The minaret of the mosque is topped by a coupola built on a four way arched terrace. It is from this terrace that the "muezzin" calls for the prier, five times every day, saying verses from the Koran. Now, there is usually a loud speaker.
This is the cemetery around the marabout. Grave are completely unsophisticated, as required by Islam. The grave of a man is signaled by one standing stone, the grave of a woman by two standing stones. This part of the cemetery shows only men graves. In the foreground, a freshly dug grave, covered with stones. Along the time, plants grow on the grave and the standing stone is the only thing that can be seen.
This is a close up on the small building in the plain, seen from the village (previous tip). Even when you are close, it is small. It is one of this numerous "marabout" that you find in Tunisia. On a previous tip, 5 of them could be seen as little dots on the picture. If you enlarge the photo, you will see that it is surrounded by the cemetery. Each marabout is built to honor a saint. In the largest one, a family lives and takes care of the marabout, leaving on the donations given by visitors.
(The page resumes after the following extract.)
DFT results

Within r2SCAN meta-GGA, Ba2CuAu3Ga4 (space group P-4m2) is found to have a heat of formation of -0.54 eV/atom. Within r²SCAN+U, Rb5Ti2F12 (space group P1, No. 1) is found to have a heat of formation of -3.38 eV/atom. Cs2SnS4 (space group C2/m) was studied in r²SCAN+rVV10, where its heat of formation equals -0.98 eV/atom. ZrRu2P2 (space group I4/mmm) was studied in r2SCAN meta-GGA, where its heat of formation equals -0.93 eV/atom. C6H6CuN8O4 (space group P21/c, No. 14) was studied in r²SCAN+rVV10, where its heat of formation equals -0.21 eV/atom. Within r2SCAN meta-GGA, BaSrYBiO6 (space group P222, No. 16) is found to have a heat of formation of -2.65 eV/atom. Ca3Ga2 (space group P4/mbm) was studied in r2SCAN meta-GGA, where its heat of formation equals -0.41 eV/atom. C6H4N2O2S (space group P21/c, No. 14) was studied in r²SCAN+rVV10, where its heat of formation equals -0.11 eV/atom. Within r2SCAN meta-GGA, URh2Ge2 (space group I4/mmm) is found to have a heat of formation of -0.72 eV/atom. KLi2Tl3I6 (space group C2/m, No. 12) was studied in r²SCAN+rVV10, where its heat of formation equals -1.06 eV/atom. Within r2SCAN meta-GGA, Pd2AgBi (space group Fm-3m, No. 225) is found to have a heat of formation of -0.19 eV/atom. Within r2SCAN meta-GGA, YPt3Ga2 (space group P63/mmc, No. 194) is found to have a heat of formation of -1.03 eV/atom.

The mosque is the only white building of the village. On this photography, it is seen from the upper part of the village and it shows that, clutched at mid height of the hill, it overhangs the plain. If you enlarge the picture, you will see on the left of the minaret, as small white building (see next tip).
When you get closer to Douirat, you see that what looked like a cliff is actually the highest part of the village. The cliff has been carved and the extracted material have been used to build the outer part of the houses ! This is why they melt so completely into the landscape !
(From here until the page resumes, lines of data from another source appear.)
[HISS+SOC] Al3In2P3As2(010) surface (Cm, No. 8), 6.1-Å-thick slab: electron affinity (EA) = 4.66 eV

Ba2CuN2 in I4/mmm by DFT-LDA → DOS within ~0.4 eV of EF 0.568 states/eV per atom
AgBiSb2Te4 in I4/mmm by HISS → V/N 30 A^3/atom
Hf2GaN in R3m, Ga(Hf)⁰ (site 1 of 2), 28 atoms per supercell by HSE03 → DOS within ~0.4 eV of EF 0.299 states/eV per atom
WMoRuIr in Pmmm, Ru(Mo)⁰, 32 atoms per supercell by r2SCAN meta-GGA → mean outward relaxation of the nearest neighbours around the defect -0.029 Å, displacement d_max of the most displaced host atom 0.053 Å
LiFeC2O6 in R-3, N substituting for O, 1 in 24 by r2SCAN meta-GGA (remark: not the ground state) → lattice constant a 4.634 Å, cell length c 14.97 Å, mean shortest interatomic distance from the doping site 1.315 Å, change in cell volume per atom 0.318 %
InGaN2 in Pc, neutral Ga vacancy (site 1 of 2), 32-atom cell by HISS → computed largest Eg near the Fermi energy 0.990 eV, computed gap between the highest occupied and lowest unoccupied levels 0.990 eV, cell spin magnetic moment 3 μ_B, largest atomic spin magnetic moment 0.706 μ_B; vs experimental value: In0.5Ga0.5N (alloy, wurtzite, P63mc): band gap = 1.75 eV (film, 295 K, optical absorption)
Al6C3N2 in R-3m by r2SCAN0 → computed gap between the highest occupied and lowest unoccupied levels 1.309 eV
Mg3Au2In2Ge2 in Cm by MS1 (remark: doubtful: it includes the strain energy of another functional's geometry) → mixing energy relative to Mg3Au2Ge4 and Mg3Au2In4 in the C2/m structure 12.08 meV/atom
coesite (SiO2), Bi(Si) (site 2 of 2), 1 in every 8 substituted by DFT (PBEsol) → cell spin magnetic moment 1 μ_B, largest atomic spin magnetic moment 0.199 μ_B
Ca2Y4Au4ZnAgIn6 in Imm2 by HSE06 hybrid DFT → formation energy -0.7 eV atom⁻¹
Mg3Rh3Ge in R-3m by HSE06 hybrid DFT → DOS within ~0.4 eV of EF 0.148 states/eV per atom
TiSnS2Se2 in Cm by mBEEF (remark: doubtful: the average over energy may be far from the value at the Fermi level itself, and can even change the other way) → DOS within ~0.4 eV of EF 0.155 states/eV per atom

At first, Douirat seems much less impressive than Chenini. It shows only two rows of houses under a cliff and a white mosque in the middle. If you enlarge the picture, you will see in the plain but right at the foot of the hill 5 small buildings. They are "marabout" (see following tips).
Still between Chenini and Douirat, it seems to be laundry day. Linen and clothes are washed at a spring where water is kept in several basins. The drying takes place at the same place. Everything is spread on the rocky soil, and makes amazing color dots on the mountain. They will be soon completely dry.
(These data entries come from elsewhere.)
DFT results

V12IrSi3 in Pmmm by DFT (r2SCAN) -> E$_{f}$ -0.52 eV/atom
O$_{8}$P$_{2}$RaU in No. 15 by r2SCAN+U -> m*$_{DOS}$ (electrons) 20 m_0, effective DOS N$_{c}$ (T = 300 K) 2.3e+21 cm⁻³, ΔE to next CB (same spin) 0.00 eV, opposite-spin CB edge relative to the overall CB minimum 1.03 eV, effective mass of a hole (m*$_{h}$) 21 m_0, hole density-of-states effective mass 9.0 m_0
FePt$_{4}$ in No. 166 by DFT (r2SCAN) -> real part of the dielectric function at 633 nm -18, absorptive part ε$_{2}$ of the complex permittivity for 633 nm light 23
β-K2CO3 in C2/c by DFT (r2SCAN) -> K 3p PDOS per atom integrated over occupied states 6.0, centroid of the occupied K 3p PDOS (E$_{VBM}$ = 0) -12.29 eV, C 2p PDOS per atom integrated over occupied states 1.4, centroid of the occupied C 2p PDOS (E$_{VBM}$ = 0) -5.72 eV, O 2p PDOS per atom integrated over occupied states 4.9, centroid of the occupied O 2p PDOS (E$_{VBM}$ = 0) -2.82 eV
PdAu2In6 in Immm by DFT (r2SCAN) -> calculated E$_{g}$ 0.00 eV
CrNp2Cl8 in C2/m by r2SCAN+U+rVV10 shifted to the HSE06 gap -> long-wavelength index of refraction 1.90, optical dielectric constant 3.59, real refractive index (589 nm) 1.94, static electronic birefringence 0.142, optical anisotropy Δn (589 nm) 0.175, Abbe coefficient 25
La$_{2}$NiO$_{6}$Pt in No. 12 by r2SCAN+U -> E$_{f}$ -2.45 eV/atom
CoAuF6 in P-1 by r2SCAN+U+rVV10 -> Pugh ratio (K/G) 2.20, speed of sound (longitudinal) 3.05 km s⁻¹, shear wave velocity 1.62 km s⁻¹, mean acoustic wave velocity 1.81 km s⁻¹, Debye characteristic temperature 229 K, glass limit of κ$_{lat}$ 0.63 W/m-K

On the trail from Chenini to Douiret, this woman wears a red garment with dark stripes and wide whitish shale. She is leading a donkey holding several metal tanks to get water. Note that, though the trail is rocky, she is walking bare foot.
This close-up on a part of the highest part of the village shows that most houses are in bad condition, as they are no more inhabited. Water is in the plain and women have to bring it to their house. No wonder that the lowest houses remains inhabited while the upper are almost abandoned.
The houses, the walls and the soil have all the same reddish color, which is not a surprise as all the material to build the houses have been collected locally, in the close neighbourhood. A lane winds up to the top of the village, under a burning sun.
Suddenly, behind a bend of the winding and rocky trail, the village of Chenini appears. It is clutched to the mountain, on several levels. Each row corresponds to a narrow path between the houses. It is almost looking like some ruined and huge castle.
This close-up on the same spot shows better the various crops : several "betoum", giving pistachios, a few fig trees, smaller and greener and a few palm trees. The ground level is mostly occupied by wheat or barley, sometimes alfalfa for the cattle.
This photography shows this small unsophisticated dams can improve the crops : everything is dry (though this was taken in late March) except the small flat areas behind the dams. Another crop are pistachios, grown on the "betoum", the round shaped trees that can be seen on this picture.
This is a typical countryside of the Dahar plateau. A small valley is barred by several small dams made of crude stones. When it is raining in late winter and early spring, they will keep some of the water and allow some farming : palm tress, wheat or barley.